Rust ownership explained: merging linked lists

Share better Rust!

Contents

Understanding Rust's ownership model with singly linked lists
Breaking all of Rust's ownership rules
Merging linked lists with idiomatic Rust
Merging linked lists with recursive Rust
Discussion

"Angus", you say, "you promised us practical, better-than-production Rust. You're not about to walk through a LeetCode question, are you?".

Well... yes. But stay with me! I have a very good reason.

Coding challenges are more likely to advance your knowledge in Rust than in any other language – because Rust makes them harder than other languages.

Getting down low and hand-coding linked lists, trees and graphs sets up violent altercations with the borrow checker.

It's quite easy to hide a surface-level knowledge of Rust's ownership model if you focus on high-level packages like web frameworks. But if you're not 100% proficient with std::mem::swap, Rc, RefCell and their friends, coding challenges will weed you out.

If you aspire to be a strong systems programmer or make quality contributions to popular libraries, you need this knowledge. It should be automatic.

I have just the task to help you close those gaps using clean, idiomatic Rust.

YOUR INSTRUCTIONS:
Answer from the text on Rust ownership above:
(a) Which entry in the contents comes right before "Discussion"?
(b) Why are coding challenges more likely to advance your knowledge in Rust than in any other language?
(c) Focusing on what makes it easy to hide a surface-level knowledge of Rust's ownership model?

DATA SHOWN:
Simulation summary

| formula | space group | case | functional | remark | result | observed |
|---|---|---|---|---|---|---|
| germanium(II) sulfide (GeS) | Fm-3m | fixed GeSe cell | PBE+SOC | doubtful: the gap is so narrow that the bands may be crossed or inverted | computed VBM–CBM gap 0.11 eV | unstrained GeS (orthorhombic, Pnma): band gap 1.74 eV (4.2 K) |
| fcc gold | - | - | GGA-PBE | - | elastic stiffness coefficient c44 26.46 GPa; Poisson's ratio (Voigt–Reuss–Hill average) 0.437; longitudinal wave velocity of the polycrystalline aggregate 3.009 km s⁻¹; polycrystalline transverse sound velocity 1.008 km s⁻¹; Debye temperature from elastic constants 130.4 K | C44 42 GPa (fcc, 298 K), Poisson's ratio 0.42 (fcc, as drawn), longitudinal speed of sound 3316 m/s, transverse speed of sound 1.2 km/s (approximate), Debye temperature 162 K (fcc) |
| SnSi5C6 | P3m1 | - | GGA-PBEsol | - | computed VBM–CBM gap 0.62 eV | - |
| zirconium titanate (ZrTiO4) | P-4m2 | - | GGA-PBE | doubtful: it includes the strain energy of another functional's geometry | formation enthalpy -3.10 eV atom⁻¹ | ZrTiO4 (Pbcn): formation enthalpy -2024.1 kJ/mol (298 K) |
| hexagonal zinc monosulfide | - | (0001) biaxial strain, ε = -0.8% | PET-OMat-S (machine-learned potential) | - | volume per atom 20.0 Å3/atom | unstrained ZnS (P63mc): volume 19.81 Å³/atom (diffraction) |
| TiSi | Cmmm | +0.5% biaxial strain in the (010) plane | GGA-PBEsol | - | longest Si bond length in the first coordination shell 2.795 angstrom; strain along the (010) plane normal -0.668 % | - |
| PbSi4C5 | R3m | - | GGA-PBE | - | formation enthalpy 0.25 eV atom⁻¹ | - |
| InAl3O6 | R3 | - | PBE0@PBE | - | computed VBM–CBM gap 6.20 eV | - |
| caesium chloride (CsCl) | Pm-3m | (110) biaxial strain, ε = -1.5% | MS2 | - | strain energy 2.643 meV per atom; mean biaxial stress (tension positive) -0.575 GPa | - |
| stannous selenide (SnSe) | - | two-dimensional (2D) nanosheet | GGA-PBE | - | E_vac − E_CBM 3.47 eV | - |
| Sn2WMoSe8 | Imm2 | - | SCAN | - | N(E) within ~0.4 eV of E_F 0.195 states/eV per atom | - |
| MgZn3O4 | Pmm2 | uniaxial strain ∥ [100]: +1.6%, transverse dimensions constant | GGA-PBEsol | - | computed minimum vertical band gap 1.309 eV | MgZn3O4 (alloy, P63mc): band gap 3.83 eV (film, optical absorption) |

TASK RESPONSE:
(a) "Merging linked lists with recursive Rust."
(b) Because Rust makes them harder than other languages do.
(c) High-level packages like web frameworks.